Synoptic Atmospheric Patterns Responsible for Summer Extreme High-Temperature Events over Northern Asia: Evolution, Precursor, and Long-Term Change

Abstract

Abstract In this study, the synoptic atmospheric patterns responsible for regional extreme high-temperature events (REHEs) over northern Asia (NA) are investigated. First, a hybrid regionalization approach is applied to the daily maximum temperature (Tmax), and three subregions of NA can be identified: western NA, central NA, and southeastern NA. To better understand the mechanism for the NA REHE formation, the REHE-related synoptic circulation patterns over each subregion are further categorized into two types. These six synoptic circulation patterns influence the NA REHE occurrence through different radiation and advection processes. Generally, the radiation process dominates the NA REHE occurrence, while the horizontal temperature advection plays a more important role in the synoptic dipole patterns than in the monopole high patterns.
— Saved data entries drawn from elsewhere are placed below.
[r²SCAN+U] HfV2O6 (space group Pbcn): bulk elastic modulus = 185 GPa
[PBEsol+DMFT at 600 K] Co2F9K3Mg (space group P4/mmm): proportion of states on the magnetic ions at that gap's poorer edge = 97 %
[r2SCAN meta-GGA] Bi5Fe2O12 (space group C2/m): density ρ = 8.61 g/cm3, energy relative to the most stable decomposition products = 43 meV atom⁻¹, cohesive energy = 4.15 eV per atom, N(EF) = 0.20 per eV per atom
[r2SCAN meta-GGA] S2Zr9 (space group I4_1/amd), (1 0 0) face: surface formation energy = 1.7 J m⁻²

| crystal | space group | method | mean energy of a set of vacancies [eV] |
|---|---|---|---|
| zirconium vanadium silicide (Zr2VSi2) | P4/mbm | DFT-r2SCAN | 2.56 |
| lithium zinc silicide (Li2ZnSi) | P63/mmc | DFT-r2SCAN | 1.24 |
| titanium manganese germanide (TiMnGe) | Pnma | DFT-r2SCAN | 1.90 |
| calcium nickel silicide (Ca2NiSi3) | Fddd | DFT-r2SCAN | 2.14 |
| Nb-Co-Al compound Nb2CoAl3 | P4/mmm | DFT-r2SCAN | 1.52 |
| titanium iron cobalt silicide (TiFeCoSi) | R-3m | DFT-r2SCAN | 0.94 |
| Ho2ScIr2Si3 | Cmcm | DFT-r2SCAN | 1.86 |
| Mn5FeCo6 | Cmmm | DFT-r2SCAN | 2.28 |
| ruthenium aluminum silicide (Ru4Al2Si) | Pnma | DFT-r2SCAN | 1.48 |
| B33 NiZr | - | DFT-r2SCAN | 2.24 |
| Co-Zn-Al compound Co8ZnAl7 | Pm-3m | DFT-r2SCAN | 1.68 |
| calcium yttrium aluminum silicide (CaYAlSi) | Amm2 | DFT-PBEsol | 1.89 |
Calculated properties

HSE06 on r²SCAN geometries gives an O atom (neighbours In at 2.08 Å (which has 5 O), Zn at 2.10 Å (5 O), In at 2.13 Å (5 O); 2.58 Å from the defect) at an O vacancy (charge +1; the missing O was bonded to 2 In, 1 Ga and 1 Zn; nearest metals Zn at 1.8 Å, In at 2.0 Å, Ga at 2.1 Å, In at 3.1 Å and Ga at 3.6 Å) in amorphous InGaZnO4 (cooled at 3 K/ps) (remark: not checked against measurements; a learned potential made the glass; it may ionize in a larger cell; this form is never the stable one in HSE06) an isotropic ¹⁷O hyperfine coupling of -35.0 MHz, a principal ¹⁷O hyperfine value (smallest in size) of -23.9 MHz, a principal ¹⁷O hyperfine value (middle in size) of -24.2 MHz and a principal ¹⁷O hyperfine value (largest in size) of -56.9 MHz.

First-principles data

crystal	symmetry	case	method	result
In6PAs3Sb2	P3m1, no. 156	neutral arsenic-on-indium antisite defect (As_In) (site 1 of 6), 36 atoms per supercell	r²SCAN	density of states within about 0.4 eV of the Fermi level 0.431 states/eV per atom
(010)-oriented MgZnO2 surface	Pmc21, no. 26	11.2 Å thick layer	PBEsol	mean distance to the nearest neighbour 1.932 Å; distance between the film's outermost nuclei 9.326 Å; shortest distance between two atoms 1.891 Å
Sn3Se5S	-	nanosheet	HSE06@PBE	calculated band gap 1.52 eV
BaSrTiSnO6	Pmmm, no. 47	-	PBE	elastic Debye temperature 544.3 K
With DFT-PBEsol, we obtain for BaMg2As2 [P-3m1] (on the lattice of BaMg2Sb2) an average nearest-neighbour interatomic distance of 2.932 Å and a ⟨d⟩ from the As site to its 4 NNs of 2.850 Å.

Calculations on anti-La2O3-type Mg3Sb2 (under biaxial strain of -3% in the (0001) plane) with DFT-PBEsol (remark: doubtful: the gap is so narrow that the bands may be inverted) yield an effective mass of electrons of 0.28 m_0.

With DFT-PBEsol, we obtain for Cd3HgS4 [No. 215] a theoretical density of 5.534 g/cm3, an average nearest-neighbour interatomic distance of 2.529 Å, a cell length a of 5.847 Å, an average bond length from Hg to its 4 closest atoms of 2.549 Å and an average bond length from Cd to its 4 closest atoms of 2.526 Å.

With DFT-r2SCAN, we obtain for TiMoN [No. 109] a bulk modulus B of 232 GPa.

{"compound": "La6Ge2AsS3", "space_group": "#12", "method": "r2SCAN+rVV10", "ε′(633 nm)": 4.9, "imaginary permittivity ε″ at 633 nm": 6.8}
{"compound": "PdZr3Sc3Te2", "space_group": "#189", "method": "r2SCAN", "EFG V_zz (Sc) [×10²¹ V/m²]": -3.67, "Sc-site field-gradient asymmetry parameter": 0.52, "magnitude of C_Q(Sc) [MHz]": 19.5, "max. NQR freq. (Sc) [MHz]": 4.07, "EFG V_zz (Zr) [×10²¹ V/m²]": -4.86, "Zr-site field-gradient asymmetry parameter": 0.61}
{"compound": "NpAcRb2O6", "space_group": "#225", "method": "r2SCAN shifted to the HSE06 gap + spin-orbit coupling", "α_dir(589 nm) [per μm]": 0.00, "photovoltaic efficiency limit of a 0.5 μm film from direct optical transitions [%]": 3.5}
{"compound": "InCu4Y5", "space_group": "#123", "method": "r2SCAN", "maximum ρλ over the transport axes [×10⁻¹⁶ Ω m²]": 18.7}
{"compound": "In2Pd8Te", "space_group": "#123", "method": "r2SCAN", "volume per atom [A^3/atom]": 17}
{"compound": "Ru2LaSrSi2", "space_group": "#99", "method": "r2SCAN", "⟨V_Bader⟩(Sr) [Å3]": 21.9, "⟨V_Bader⟩(La) [Å3]": 28.4, "⟨V_Bader⟩(Ru) [Å3]": 19.5, "⟨V_Bader⟩(Si) [Å3]": 22.9}
{"compound": "MnZnBaTe3", "space_group": "#63", "method": "r2SCAN+rVV10", "⟨V_Bader⟩(Ba) [Å3]": 28.2, "⟨V_Bader⟩(Zn) [Å3]": 15.2, "⟨V_Bader⟩(Mn) [Å3]": 14.5, "⟨V_Bader⟩(Te) [Å3]": 40.6}
{"compound": "CdK2RbCl5", "space_group": "#71", "method": "r2SCAN+rVV10", "electron effective mass along [100] [m₀]": 0.43, "conduction-band effective mass along b [m₀]": 0.56, "electron effective mass along [001] [m₀]": 0.66}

First-principles data

amorphous form of In₂O₃, O atom (bonded to 4 In; 3.67 Å from the defect) at an O vacancy (charge +2; the missing O was bonded to 3 In; nearest metals In at 2.5 Å, In at 2.7 Å, In at 2.8 Å, In at 2.9 Å and In at 3.6 Å) by HSE06 on r2SCAN geometries (remark: such values missed their lab check; a learned potential made the glass) → ¹⁷O C_Q 1.63 MHz
the gas-phase dissociative ionization e⁻ + GaBr2I → GaBrI⁺ + Br + 2 e⁻ by r2SCAN-D4//ωB97X-D3(BJ) (remark: not checked against measurements) → 0 K thermochemical limit for the reaction 11.14 eV
single Cu adatom on the Al(110) surface by transition-state theory on RPBE with r2SCAN+rVV10's prefactor (remark: the same calculation in r2SCAN+rVV10 missed its lab check on barriers; the adatom is metastable, as it's lower once it enters or rearranges the surface; the prefactor is assumed, and may be tenfold off) → single-path rate of place exchange between adatom and surface atom at 25 °C 110000 s⁻¹, single-path rate of place exchange between adatom and surface atom at 100 °C 3.5e+06 s⁻¹, single-path rate of place exchange between adatom and surface atom at 250 °C 1.9e+08 s⁻¹, single-path rate of place exchange between adatom and surface atom at 400 °C 1.7e+09 s⁻¹
polar o-ZrO₂ with 6.25% of the cations replaced by Ti, (111) film at +2% biaxial strain, one quasi-random Zr30Ti2O64 cell, single domain, axis 1 the long one and 3 along the polarization as counted from fluorite by r2SCAN meta-GGA (remark: not checked against measurements) → clamped-film piezoelectric coefficient d33,f along the film normal -0.42 pm/V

DFT results

Formula	Space group	System	Method	Result	measured
Pb2SnSe3	Immm	-	MN15	computed minimum vertical band gap 1.422 eV	Pb2SnSe3 (alloy, Fm-3m): band gap 0.1 eV (film, doped, 2 K, infrared Landau-level magneto-spectroscopy)
MgCd2Cl6	C2/m	-	LDA (VWN)	computed minimum vertical band gap 3.585 eV	-
K3ClBr2	P-3m1	external pressure of 2 GPa	LDA	computed minimum vertical band gap 4.373 eV	-
Zn2GaPN4	I-4	(001) in-plane biaxial strain of +3%, no out-of-plane cell relaxation	HSE06	computed minimum vertical band gap 3.969 eV; total energy per atom referenced to zero strain 24.30 meV per atom; mean biaxial stress (tension positive) 11.44 GPa	-
Ca2PF	Pmmn	(001) in-plane biaxial strain of +3%, no out-of-plane cell relaxation	PBEsol	computed minimum vertical band gap 1.171 eV	-
Ga4AlBN6	R3	-	DD-PBE0+SOC	computed minimum vertical band gap 4.353 eV	-
Ga4PAs2Sb	R3m	-	HSE06	computed minimum vertical band gap 0.423 eV; hole effective mass (harmonic mean over directions) 0.155 m0	-
Bi2Se2Te	Immm	-	GAM	computed minimum vertical band gap 0.535 eV	Bi2Se2Te (alloy, R-3m): band gap 0.25 eV (ARPES at 10-80 K)
cubic AlAs	-	-	evGW0@r2SCAN	computed minimum vertical band gap 3.322 eV	smallest direct gap 2.95 eV (cubic)
ScInCO	P63mc	-	HSE06	computed minimum vertical band gap 1.741 eV	-
Li2BiSbSe4	P2/m	cell parameters taken from Li2BiSbS4	HISS+SOC	computed minimum vertical band gap 0.676 eV	-
Pb2Ca2IBr7	Cm	-	HSE06+D3(BJ)	computed minimum vertical band gap 3.975 eV; hole effective mass (harmonic mean over directions) 0.664 m0; Hill-averaged shear modulus G_H 8.77 GPa; modulus of elasticity (Hill average) 22.54 GPa; Poisson's ratio (Voigt–Reuss–Hill average) 0.285	-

Computed values

crystal & symmetry & case & method & result \\
\hline
Sc3CoCu2 & P4/mmm & (101) surface, 9.0 Å film & DFT-HSE06 & theoretical band gap 0.00 eV \\
CaAl2Te4 & I422 & (100) surface, 4.0 Å film & DFT-HSE06 & ionization energy 5.99 eV \\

{"formula": "Al-for-Si substitution at the (211) twin boundary in C11b WSi2", "case": "substituting for Si 1.2 Å from the boundary plane, one solute atom per 0.85 nm²", "xc": "r2SCAN meta-GGA", "remark": "not checked against measurements", "solute binding energy relative to a substitutional site in bulk WSi2, negative if bound [eV]": 0.05}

hydroxylated monoclinic ZrO2(-111), with 2.3 terminal OH, 2.3 bridging OH and 2.3 H2O per nm², surface Zr atom (bonded to 6 O; 2.1 Å below the surface's top heavy atom; one of 3 alike) by HSE06 ΔSCF on r2SCAN+rVV10 geometries (remark: its lab check passed, but had no case like this; less sure for a transition metal in a compound) => ΔBE(Zr 3d5/2) vs. the substrate peak 0.25 eV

The heatwaves associated with the six synoptic patterns can last more than 3.8 days, with a maximum of 2 weeks. From the forecasting perspective, six wave trains are explored as the precursors of these six synoptic circulation patterns, separately. The wave trains originate from the North Atlantic Ocean and Europe with at least a 3-day lead and then propagate eastward to NA, exerting influences on the pronounced six synoptic circulation patterns and consequently affecting the NA REHEs. In terms of long-term change, the REHEs over the three subregions show significant increasing trends over 1960–2018 and significant interdecadal increases around the mid-1990s, in which the contribution of each synoptic pattern–related REHE is different.